→ Aim of the exercise: In the entries below, how many lines contain "remark"? Answer with the number and nothing else.

→ Records to process:
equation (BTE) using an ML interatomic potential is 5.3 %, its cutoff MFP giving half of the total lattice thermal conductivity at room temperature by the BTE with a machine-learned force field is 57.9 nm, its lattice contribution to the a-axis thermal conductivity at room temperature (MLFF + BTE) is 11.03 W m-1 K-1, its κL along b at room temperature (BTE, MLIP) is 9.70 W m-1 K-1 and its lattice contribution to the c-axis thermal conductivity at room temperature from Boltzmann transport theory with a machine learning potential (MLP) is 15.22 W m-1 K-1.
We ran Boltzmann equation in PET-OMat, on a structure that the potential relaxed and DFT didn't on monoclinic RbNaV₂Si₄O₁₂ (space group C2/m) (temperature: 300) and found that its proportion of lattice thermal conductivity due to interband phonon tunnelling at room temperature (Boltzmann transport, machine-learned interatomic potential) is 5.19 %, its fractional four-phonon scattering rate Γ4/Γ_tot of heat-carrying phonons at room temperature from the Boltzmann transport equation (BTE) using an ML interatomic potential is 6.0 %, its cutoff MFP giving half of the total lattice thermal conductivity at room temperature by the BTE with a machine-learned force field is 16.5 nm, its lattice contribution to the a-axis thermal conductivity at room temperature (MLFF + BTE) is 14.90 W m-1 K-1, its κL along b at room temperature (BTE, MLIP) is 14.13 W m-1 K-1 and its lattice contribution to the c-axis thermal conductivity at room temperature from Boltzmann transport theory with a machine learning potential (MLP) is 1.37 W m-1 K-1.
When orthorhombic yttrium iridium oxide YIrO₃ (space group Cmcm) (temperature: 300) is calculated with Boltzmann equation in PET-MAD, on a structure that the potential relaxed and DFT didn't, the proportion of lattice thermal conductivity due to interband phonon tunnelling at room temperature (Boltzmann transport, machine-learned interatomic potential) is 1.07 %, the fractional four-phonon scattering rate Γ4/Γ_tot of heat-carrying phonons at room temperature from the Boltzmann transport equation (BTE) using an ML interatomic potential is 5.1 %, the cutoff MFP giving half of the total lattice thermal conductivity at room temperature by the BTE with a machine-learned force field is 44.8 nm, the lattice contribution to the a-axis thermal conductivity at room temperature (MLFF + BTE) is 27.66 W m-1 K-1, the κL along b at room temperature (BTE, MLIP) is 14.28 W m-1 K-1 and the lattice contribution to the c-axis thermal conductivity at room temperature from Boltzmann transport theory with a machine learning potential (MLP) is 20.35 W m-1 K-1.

...

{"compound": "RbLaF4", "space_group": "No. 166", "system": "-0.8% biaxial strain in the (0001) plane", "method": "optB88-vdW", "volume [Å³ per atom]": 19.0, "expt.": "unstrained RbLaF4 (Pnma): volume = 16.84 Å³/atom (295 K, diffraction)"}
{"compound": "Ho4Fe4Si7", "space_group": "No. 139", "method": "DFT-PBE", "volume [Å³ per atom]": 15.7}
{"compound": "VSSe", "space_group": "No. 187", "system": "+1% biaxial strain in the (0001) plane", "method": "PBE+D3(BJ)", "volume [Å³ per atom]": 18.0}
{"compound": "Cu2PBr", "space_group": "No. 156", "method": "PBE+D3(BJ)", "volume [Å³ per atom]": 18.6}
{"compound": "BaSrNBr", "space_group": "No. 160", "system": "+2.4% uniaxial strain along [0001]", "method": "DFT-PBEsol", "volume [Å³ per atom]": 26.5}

--

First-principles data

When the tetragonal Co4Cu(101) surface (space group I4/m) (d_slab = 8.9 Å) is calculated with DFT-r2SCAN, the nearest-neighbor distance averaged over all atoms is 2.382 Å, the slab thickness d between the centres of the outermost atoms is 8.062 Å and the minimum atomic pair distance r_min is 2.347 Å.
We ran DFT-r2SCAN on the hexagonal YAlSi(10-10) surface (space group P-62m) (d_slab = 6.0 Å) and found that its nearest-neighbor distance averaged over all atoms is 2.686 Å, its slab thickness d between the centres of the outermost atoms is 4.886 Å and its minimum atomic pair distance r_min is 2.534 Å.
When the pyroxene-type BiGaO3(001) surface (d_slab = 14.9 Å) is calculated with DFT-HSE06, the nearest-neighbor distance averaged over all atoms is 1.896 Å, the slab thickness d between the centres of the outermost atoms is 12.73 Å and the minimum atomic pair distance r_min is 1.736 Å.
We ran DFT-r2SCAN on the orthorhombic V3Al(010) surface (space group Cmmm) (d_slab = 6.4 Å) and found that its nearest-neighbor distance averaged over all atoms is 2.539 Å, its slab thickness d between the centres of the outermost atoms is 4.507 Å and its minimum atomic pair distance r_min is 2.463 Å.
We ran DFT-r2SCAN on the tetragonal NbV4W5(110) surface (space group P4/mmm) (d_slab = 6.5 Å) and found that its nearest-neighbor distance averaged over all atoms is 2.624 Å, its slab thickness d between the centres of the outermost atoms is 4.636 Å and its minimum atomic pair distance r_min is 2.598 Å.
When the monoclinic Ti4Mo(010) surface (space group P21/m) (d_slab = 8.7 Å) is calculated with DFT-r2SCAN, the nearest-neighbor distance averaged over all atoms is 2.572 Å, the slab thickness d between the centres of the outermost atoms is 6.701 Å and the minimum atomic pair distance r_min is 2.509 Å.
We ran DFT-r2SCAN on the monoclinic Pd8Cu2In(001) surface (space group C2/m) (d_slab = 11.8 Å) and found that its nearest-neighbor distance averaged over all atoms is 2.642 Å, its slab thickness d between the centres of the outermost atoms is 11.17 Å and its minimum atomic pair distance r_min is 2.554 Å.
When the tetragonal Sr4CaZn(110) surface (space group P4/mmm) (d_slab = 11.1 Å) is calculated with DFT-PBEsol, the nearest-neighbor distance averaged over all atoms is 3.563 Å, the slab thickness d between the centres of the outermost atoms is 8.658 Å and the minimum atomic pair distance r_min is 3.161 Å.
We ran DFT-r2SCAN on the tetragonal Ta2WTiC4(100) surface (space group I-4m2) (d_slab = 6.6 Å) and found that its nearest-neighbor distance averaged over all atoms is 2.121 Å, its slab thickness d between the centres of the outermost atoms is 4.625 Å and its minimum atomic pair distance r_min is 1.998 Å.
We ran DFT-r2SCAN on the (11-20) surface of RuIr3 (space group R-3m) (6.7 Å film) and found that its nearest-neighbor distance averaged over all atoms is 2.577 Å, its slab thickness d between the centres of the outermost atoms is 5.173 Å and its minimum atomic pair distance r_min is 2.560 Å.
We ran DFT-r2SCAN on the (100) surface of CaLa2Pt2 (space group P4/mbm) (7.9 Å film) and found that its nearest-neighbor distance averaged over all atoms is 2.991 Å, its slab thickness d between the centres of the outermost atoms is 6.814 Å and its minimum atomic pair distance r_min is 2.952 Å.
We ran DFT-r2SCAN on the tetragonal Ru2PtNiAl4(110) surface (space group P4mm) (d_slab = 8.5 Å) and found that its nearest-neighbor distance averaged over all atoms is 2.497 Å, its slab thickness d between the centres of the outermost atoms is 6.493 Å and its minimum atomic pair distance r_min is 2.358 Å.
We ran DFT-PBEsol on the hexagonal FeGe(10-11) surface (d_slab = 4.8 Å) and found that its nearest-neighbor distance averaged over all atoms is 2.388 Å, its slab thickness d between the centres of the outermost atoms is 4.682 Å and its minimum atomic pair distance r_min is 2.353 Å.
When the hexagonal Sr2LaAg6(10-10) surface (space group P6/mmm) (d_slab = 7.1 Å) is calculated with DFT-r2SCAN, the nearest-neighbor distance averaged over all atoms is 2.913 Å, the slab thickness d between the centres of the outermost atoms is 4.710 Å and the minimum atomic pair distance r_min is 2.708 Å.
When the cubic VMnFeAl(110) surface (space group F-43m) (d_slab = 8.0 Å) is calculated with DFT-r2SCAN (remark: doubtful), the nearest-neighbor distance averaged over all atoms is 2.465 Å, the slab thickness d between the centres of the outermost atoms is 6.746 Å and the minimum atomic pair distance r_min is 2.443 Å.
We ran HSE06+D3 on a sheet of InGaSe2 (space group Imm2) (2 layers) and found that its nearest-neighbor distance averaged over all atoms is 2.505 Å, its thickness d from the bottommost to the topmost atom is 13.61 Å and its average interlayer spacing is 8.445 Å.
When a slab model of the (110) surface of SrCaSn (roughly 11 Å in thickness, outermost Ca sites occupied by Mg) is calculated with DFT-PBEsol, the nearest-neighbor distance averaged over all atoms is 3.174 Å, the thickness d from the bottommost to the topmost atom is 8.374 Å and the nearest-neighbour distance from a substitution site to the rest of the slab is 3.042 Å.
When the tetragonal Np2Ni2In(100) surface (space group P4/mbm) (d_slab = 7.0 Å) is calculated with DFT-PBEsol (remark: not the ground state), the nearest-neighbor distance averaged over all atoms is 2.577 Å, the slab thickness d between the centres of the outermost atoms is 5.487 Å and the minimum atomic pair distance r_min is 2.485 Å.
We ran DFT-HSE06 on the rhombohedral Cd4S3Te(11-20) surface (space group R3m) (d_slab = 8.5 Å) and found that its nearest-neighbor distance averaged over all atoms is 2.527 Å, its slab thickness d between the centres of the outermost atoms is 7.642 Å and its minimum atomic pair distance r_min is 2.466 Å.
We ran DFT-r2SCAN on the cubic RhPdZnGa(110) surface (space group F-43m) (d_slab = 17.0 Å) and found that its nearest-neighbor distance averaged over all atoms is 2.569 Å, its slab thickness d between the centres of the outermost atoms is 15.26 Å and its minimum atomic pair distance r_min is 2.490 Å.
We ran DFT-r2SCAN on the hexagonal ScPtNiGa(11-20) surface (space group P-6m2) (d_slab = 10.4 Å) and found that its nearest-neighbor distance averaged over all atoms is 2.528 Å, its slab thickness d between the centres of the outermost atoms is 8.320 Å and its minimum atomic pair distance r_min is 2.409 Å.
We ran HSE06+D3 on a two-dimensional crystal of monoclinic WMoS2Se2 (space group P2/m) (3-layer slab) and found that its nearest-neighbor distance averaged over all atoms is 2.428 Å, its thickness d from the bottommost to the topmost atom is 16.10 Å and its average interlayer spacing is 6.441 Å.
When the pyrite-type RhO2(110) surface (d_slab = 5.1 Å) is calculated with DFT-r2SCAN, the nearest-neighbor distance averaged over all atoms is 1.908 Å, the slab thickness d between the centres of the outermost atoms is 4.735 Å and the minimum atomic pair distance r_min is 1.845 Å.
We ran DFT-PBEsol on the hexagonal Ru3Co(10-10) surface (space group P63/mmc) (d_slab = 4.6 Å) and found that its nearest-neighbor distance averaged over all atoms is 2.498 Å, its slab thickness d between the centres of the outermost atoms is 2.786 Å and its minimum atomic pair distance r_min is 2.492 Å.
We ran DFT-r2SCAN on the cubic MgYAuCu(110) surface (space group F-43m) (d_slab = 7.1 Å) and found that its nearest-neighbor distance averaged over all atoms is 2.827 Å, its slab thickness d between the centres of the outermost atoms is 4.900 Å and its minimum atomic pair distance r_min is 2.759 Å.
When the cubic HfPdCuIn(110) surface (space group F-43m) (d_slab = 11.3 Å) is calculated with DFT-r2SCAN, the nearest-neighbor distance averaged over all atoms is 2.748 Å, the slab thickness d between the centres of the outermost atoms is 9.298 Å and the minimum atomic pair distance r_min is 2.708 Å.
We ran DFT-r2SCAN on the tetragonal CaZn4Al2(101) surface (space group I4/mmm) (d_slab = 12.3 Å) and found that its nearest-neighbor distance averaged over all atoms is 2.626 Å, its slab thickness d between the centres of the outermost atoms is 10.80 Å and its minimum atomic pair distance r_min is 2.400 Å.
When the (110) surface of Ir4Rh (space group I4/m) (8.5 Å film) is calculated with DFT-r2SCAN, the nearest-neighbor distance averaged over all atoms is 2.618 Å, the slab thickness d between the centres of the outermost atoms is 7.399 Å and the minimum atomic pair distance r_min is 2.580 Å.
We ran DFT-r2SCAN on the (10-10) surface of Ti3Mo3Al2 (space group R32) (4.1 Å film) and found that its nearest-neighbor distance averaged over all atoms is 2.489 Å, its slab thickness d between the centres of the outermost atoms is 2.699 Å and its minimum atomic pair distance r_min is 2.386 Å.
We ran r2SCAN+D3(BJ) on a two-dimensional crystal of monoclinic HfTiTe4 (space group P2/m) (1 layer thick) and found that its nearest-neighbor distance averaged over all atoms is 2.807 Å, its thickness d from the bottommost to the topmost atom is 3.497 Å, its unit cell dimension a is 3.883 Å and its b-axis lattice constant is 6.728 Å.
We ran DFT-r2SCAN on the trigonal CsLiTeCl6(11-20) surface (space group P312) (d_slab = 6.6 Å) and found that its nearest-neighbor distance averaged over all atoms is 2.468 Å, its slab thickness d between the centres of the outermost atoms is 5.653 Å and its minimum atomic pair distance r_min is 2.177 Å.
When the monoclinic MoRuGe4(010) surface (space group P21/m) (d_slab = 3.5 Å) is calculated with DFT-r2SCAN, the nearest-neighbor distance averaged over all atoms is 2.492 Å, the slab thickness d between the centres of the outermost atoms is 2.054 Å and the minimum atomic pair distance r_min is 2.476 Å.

→ Written reply: 2